Chemical admixtures play a vital role in enhancing the strength and performance of concrete mixes. These admixtures modify various properties of concrete during the production stage as well as during the setting and hardening periods. The strength and durability of concrete structures significantly depend on the appropriate use of chemical admixtures. They contribute to early strength gain, adjust setting times, improve curing efficiency, and help achieve the desired mechanical properties as per design requirements. Chemical admixtures also interact with the cement hydration process over time, offering long-term protection to concrete against environmental factors. In coastal or high-rainfall regions, their application is especially beneficial, as they help safeguard reinforced concrete structures from corrosion and deterioration. This study focuses on the use of chemical admixtures in concrete incorporating coir fibers and Class C fly ash, using an M30 grade mix design. A PC-200 superplasticizer was employed as the chemical admixture during the experimental phase. PC-200 is a high-range water-reducing admixture based on polycarboxylate ether (PCE) technology. [9]. It is commonly used to improve the workability and strength characteristics of concrete without increasing water content.
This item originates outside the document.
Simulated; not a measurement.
{"formula": "Cu2ZnSiTe2S2", "space_group": "Fmm2", "property": "large polarons", "method": {"name": "r²SCAN, by Fröhlich's model and Feynman's solution of it, from the band masses, the Born charges and the vibrations at Γ", "program": "dft", "known_error": "In our tests on six simple semiconductors and halides, the electrons' coupling lay within 20% of the value that follows from measurements in five (listed by Devreese, arXiv:cond-mat/0004497) and was half of it in CuCl (whose measured phonon we took from memory), and holes, edges of d or f bands and compounds of Pb, Bi or Po weren't tested."}, "notes": ["Spin–orbit coupling is left out. Where an edge is made of the levels of Te, other than s levels, it can change that carrier's mass severalfold, and the other values change with the mass.", "Masses are in electron masses, at the polar phonons' energy from each band edge, and α is the Fröhlich coupling. The model leaves out short-range forces, which can trap a carrier whatever its α.", "Here k is in the reciprocal vectors of the cell that is given.", "The remaining notes are on the crystal's structure and ground state.", "r²SCAN puts Cu's and Ag's filled d levels too high, so such a compound's gap is typically 0.6 to 1.1 eV too narrow, and can close."], "caution": "Some of these results are doubtful; see the notes after them.", "structure": {"cell": {"a": 7.853, "b": 8.047, "c": 11.154}, "sites": [["Cu", "8b", 0.25, 0.25, 0], ["Zn", "4a", 0, 0, 0.2111], ["Si", "4a", 0, 0, 0.7118], ["Te", "8c", 0, 0.2424, 0.852], ["S", "8d", 0.2293, 0, 0.5991]], "relaxed_in": "r²SCAN", "starting_structure": "a calculated one from the Open Quantum Materials Database"}, "values": {"electron_frohlich_coupling": 0.359, "electron_polaron_binding_meV": 10, "electron_polaron_mass_m_e": 0.32, "hole_frohlich_coupling": 0.476, "hole_polaron_binding_meV": 14, "hole_polaron_mass_m_e": 0.52, "mean_longitudinal_polar_phonon_meV": 28}, "ground_state": {"method": "r²SCAN", "program": "dft", "energy_above_hull_meV_per_atom": 81, "magnetic_order": "none"}, "notes_on_the_results": {"notes": ["ε∞ is 8.79 and ε₀ is 11.8, and 1/ε∞ − 1/ε₀, as a mean over directions, is 0.0286. The longitudinal polar modes that screen most lie between 8 and 54 meV. One mean stands for them only roughly.", "Electrons, at the zone-boundary point k = (1, 0, 0): the conductivity mass is 0.30, and α uses ⟨√m⟩² = 0.31. Summed over the polar modes, α is 0.36, and with a mean phonon of 28 meV the length √(ħ/2mω) is 20.9 Å. The polaron is bound by 10.1 meV, and its mass is 0.32. With the band's anisotropy, the coupling is taken to add to the polaron's mass as α = 0.40 would in a round band.", "Holes, at the zone-boundary point k = (1, 0, 0): the conductivity mass is 0.45, and α uses ⟨√m⟩² = 0.64. Summed over the polar modes, α is 0.48, and with a mean phonon of 28 meV the length √(ħ/2mω) is 14.5 Å. The polaron is bound by 13.5 meV, and its mass is 0.52. With the band's anisotropy, the coupling is taken to add to the polaron's mass as α = 0.77 would in a round band. By direction and band, the masses run from about 0.19 to 2.4 or more, so one mass stands for them only roughly. Another valley at Γ, 0.13 eV further from the gap, is left out.", "With so narrow a calculated gap, ε∞ and a light band's mass can be far off, and the polarons' values with them."]}, "run_times": {"this_property": ["r²SCAN DFPT Γ-point phonons, permittivity and Born charges with their ground state (8 atoms, 245 k-points, further k-points of its own for the field's response): 1.8 min on 16 vCPUs (Intel Xeon).", "r²SCAN single point with band energies, 5 runs (8 atoms, 128 k-points): from 6 s (bands at 1 k-point) to 13 s (bands at 56 k-points) on 4 vCPUs, summing to 50 s.", "Together these used 31 vCPU-minutes."]}}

As a third-generation superplasticizer, PC-200 offers superior dispersion of cement particles, resulting in enhanced flowability, reduced water-cement ratio, and improved early and final strength development. The test results demonstrated that the inclusion of coir fibers effectively controlled cracking and improved tensile strength, while the addition of fly ash enhanced the long-term durability of the concrete. Comparative analysis between the nominal mix and the mix with chemical admixtures showed that the modified concrete mix exhibited superior performance in both strength and durability.  These findings suggest that judicious use of fly ash and coir fibre that can contribute significantly to sustainable constructions, lowering construction costs, and minimizing environmental impact.